Directions -
Every line in the records below with the string "mixture" needs to be copied out.

[Record extracts Boundary: Start]

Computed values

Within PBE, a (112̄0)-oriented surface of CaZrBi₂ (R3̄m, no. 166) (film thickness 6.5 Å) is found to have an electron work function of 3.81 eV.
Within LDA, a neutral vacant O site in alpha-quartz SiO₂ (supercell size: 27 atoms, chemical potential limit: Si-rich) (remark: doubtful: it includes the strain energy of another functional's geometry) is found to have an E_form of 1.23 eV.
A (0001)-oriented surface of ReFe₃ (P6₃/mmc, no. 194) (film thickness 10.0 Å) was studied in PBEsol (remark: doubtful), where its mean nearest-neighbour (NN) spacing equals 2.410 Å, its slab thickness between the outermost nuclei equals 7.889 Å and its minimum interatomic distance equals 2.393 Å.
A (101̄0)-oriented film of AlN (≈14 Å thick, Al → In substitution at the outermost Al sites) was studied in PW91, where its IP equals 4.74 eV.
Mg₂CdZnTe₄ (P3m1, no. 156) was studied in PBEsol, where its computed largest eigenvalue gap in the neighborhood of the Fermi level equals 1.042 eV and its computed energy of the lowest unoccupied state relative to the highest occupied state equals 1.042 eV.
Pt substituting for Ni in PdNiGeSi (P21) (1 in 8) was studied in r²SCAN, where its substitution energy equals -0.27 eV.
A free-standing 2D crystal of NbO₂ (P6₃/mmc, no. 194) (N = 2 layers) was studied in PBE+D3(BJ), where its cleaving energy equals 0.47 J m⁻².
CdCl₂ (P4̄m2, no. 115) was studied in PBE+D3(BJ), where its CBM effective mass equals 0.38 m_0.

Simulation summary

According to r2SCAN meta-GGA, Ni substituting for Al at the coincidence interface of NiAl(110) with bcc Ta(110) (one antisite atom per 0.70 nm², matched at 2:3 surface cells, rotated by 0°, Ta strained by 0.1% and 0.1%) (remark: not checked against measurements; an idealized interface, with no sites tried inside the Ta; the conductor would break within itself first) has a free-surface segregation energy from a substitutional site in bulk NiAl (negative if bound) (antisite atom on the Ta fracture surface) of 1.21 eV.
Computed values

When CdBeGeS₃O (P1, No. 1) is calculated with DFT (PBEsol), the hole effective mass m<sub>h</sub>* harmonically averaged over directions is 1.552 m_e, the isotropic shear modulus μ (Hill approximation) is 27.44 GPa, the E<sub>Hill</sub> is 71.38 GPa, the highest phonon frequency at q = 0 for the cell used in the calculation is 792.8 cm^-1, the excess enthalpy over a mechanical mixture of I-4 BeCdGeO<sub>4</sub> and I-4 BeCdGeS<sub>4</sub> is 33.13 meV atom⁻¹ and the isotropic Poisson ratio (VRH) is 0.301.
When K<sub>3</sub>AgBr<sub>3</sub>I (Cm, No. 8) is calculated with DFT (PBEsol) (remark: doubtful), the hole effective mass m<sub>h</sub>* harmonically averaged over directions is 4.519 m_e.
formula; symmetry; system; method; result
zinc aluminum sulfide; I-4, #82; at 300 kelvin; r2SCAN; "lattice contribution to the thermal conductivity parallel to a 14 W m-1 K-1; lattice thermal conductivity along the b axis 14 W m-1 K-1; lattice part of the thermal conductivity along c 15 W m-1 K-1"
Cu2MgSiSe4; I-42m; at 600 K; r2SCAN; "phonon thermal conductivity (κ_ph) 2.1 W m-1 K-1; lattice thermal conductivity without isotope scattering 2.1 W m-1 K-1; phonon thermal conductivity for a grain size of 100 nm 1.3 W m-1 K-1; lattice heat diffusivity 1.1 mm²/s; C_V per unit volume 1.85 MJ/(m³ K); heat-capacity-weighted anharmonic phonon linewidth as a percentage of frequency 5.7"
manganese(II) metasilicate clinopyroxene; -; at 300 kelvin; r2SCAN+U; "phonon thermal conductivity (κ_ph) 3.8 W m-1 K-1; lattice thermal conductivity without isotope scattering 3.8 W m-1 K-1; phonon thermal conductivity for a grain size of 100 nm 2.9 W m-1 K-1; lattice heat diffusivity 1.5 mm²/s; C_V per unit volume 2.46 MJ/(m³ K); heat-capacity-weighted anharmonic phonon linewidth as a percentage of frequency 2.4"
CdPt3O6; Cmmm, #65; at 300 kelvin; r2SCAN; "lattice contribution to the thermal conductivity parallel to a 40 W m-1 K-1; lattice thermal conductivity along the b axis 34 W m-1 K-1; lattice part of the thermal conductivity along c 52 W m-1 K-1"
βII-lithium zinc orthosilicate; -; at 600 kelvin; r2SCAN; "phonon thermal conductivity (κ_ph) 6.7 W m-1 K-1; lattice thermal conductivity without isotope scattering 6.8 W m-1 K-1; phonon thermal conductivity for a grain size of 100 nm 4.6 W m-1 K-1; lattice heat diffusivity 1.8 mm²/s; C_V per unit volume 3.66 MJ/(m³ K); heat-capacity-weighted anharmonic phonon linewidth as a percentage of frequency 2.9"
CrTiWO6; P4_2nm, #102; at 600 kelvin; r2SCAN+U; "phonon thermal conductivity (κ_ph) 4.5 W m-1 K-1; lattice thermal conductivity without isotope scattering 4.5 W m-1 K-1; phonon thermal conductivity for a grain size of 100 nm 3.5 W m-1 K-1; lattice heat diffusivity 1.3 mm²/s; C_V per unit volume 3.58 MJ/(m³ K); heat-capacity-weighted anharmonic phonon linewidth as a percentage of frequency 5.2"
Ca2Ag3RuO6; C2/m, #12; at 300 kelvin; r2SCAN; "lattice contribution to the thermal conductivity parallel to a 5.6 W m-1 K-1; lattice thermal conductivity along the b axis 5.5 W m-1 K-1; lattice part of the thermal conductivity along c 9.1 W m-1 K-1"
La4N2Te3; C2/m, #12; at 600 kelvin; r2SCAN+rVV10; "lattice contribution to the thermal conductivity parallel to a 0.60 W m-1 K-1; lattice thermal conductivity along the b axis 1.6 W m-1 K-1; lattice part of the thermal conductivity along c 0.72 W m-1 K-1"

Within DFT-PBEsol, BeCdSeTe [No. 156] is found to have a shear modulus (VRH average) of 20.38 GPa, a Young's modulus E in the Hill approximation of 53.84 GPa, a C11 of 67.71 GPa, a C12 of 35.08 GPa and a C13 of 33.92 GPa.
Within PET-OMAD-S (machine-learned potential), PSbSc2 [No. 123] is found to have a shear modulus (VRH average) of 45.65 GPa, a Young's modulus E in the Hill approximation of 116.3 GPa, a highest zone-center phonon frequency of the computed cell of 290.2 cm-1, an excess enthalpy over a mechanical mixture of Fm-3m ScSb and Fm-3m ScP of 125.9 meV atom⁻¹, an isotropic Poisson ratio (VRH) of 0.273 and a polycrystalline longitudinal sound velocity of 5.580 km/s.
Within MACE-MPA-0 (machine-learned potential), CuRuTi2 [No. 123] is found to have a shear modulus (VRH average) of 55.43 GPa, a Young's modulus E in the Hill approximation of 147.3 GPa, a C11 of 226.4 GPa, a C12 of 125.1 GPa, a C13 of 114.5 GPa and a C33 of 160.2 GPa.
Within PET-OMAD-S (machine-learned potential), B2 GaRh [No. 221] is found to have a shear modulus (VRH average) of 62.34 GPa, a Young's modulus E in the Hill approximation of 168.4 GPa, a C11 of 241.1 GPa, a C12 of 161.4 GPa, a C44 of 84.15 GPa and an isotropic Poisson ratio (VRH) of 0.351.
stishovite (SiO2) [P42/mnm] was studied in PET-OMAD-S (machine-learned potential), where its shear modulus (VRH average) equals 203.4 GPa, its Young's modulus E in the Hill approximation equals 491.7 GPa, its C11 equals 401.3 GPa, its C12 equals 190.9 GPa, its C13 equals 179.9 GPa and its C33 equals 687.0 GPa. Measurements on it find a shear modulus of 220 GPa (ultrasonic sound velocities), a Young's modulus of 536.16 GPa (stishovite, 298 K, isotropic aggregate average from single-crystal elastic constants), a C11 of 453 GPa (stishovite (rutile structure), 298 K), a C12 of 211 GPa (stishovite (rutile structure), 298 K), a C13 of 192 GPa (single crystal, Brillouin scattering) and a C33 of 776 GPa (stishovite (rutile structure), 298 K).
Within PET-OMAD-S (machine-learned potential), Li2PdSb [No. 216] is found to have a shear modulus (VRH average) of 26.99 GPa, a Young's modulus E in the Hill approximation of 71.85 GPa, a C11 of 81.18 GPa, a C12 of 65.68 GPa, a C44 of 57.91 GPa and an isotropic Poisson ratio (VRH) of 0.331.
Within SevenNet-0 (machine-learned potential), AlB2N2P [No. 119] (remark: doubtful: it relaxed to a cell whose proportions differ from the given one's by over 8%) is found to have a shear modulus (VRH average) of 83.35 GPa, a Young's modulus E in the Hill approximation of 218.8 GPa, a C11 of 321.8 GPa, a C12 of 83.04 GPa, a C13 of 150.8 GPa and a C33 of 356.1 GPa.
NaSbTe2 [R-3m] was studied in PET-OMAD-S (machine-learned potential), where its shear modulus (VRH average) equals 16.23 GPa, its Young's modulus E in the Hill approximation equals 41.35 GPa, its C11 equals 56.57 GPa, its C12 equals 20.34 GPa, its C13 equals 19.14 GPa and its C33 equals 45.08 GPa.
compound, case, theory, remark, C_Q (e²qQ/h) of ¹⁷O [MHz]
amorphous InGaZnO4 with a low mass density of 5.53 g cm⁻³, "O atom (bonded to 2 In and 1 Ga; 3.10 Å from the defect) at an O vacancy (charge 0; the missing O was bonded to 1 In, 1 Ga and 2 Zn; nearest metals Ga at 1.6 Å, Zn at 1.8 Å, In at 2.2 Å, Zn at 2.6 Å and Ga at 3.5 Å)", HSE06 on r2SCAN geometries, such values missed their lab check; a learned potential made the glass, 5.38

[Record extracts Boundary: End]

The completed task -
When CdBeGeS₃O (P1, No. 1) is calculated with DFT (PBEsol), the hole effective mass m<sub>h</sub>* harmonically averaged over directions is 1.552 m_e, the isotropic shear modulus μ (Hill approximation) is 27.44 GPa, the E<sub>Hill</sub> is 71.38 GPa, the highest phonon frequency at q = 0 for the cell used in the calculation is 792.8 cm^-1, the excess enthalpy over a mechanical mixture of I-4 BeCdGeO<sub>4</sub> and I-4 BeCdGeS<sub>4</sub> is 33.13 meV atom⁻¹ and the isotropic Poisson ratio (VRH) is 0.301.
Within PET-OMAD-S (machine-learned potential), PSbSc2 [No. 123] is found to have a shear modulus (VRH average) of 45.65 GPa, a Young's modulus E in the Hill approximation of 116.3 GPa, a highest zone-center phonon frequency of the computed cell of 290.2 cm-1, an excess enthalpy over a mechanical mixture of Fm-3m ScSb and Fm-3m ScP of 125.9 meV atom⁻¹, an isotropic Poisson ratio (VRH) of 0.273 and a polycrystalline longitudinal sound velocity of 5.580 km/s.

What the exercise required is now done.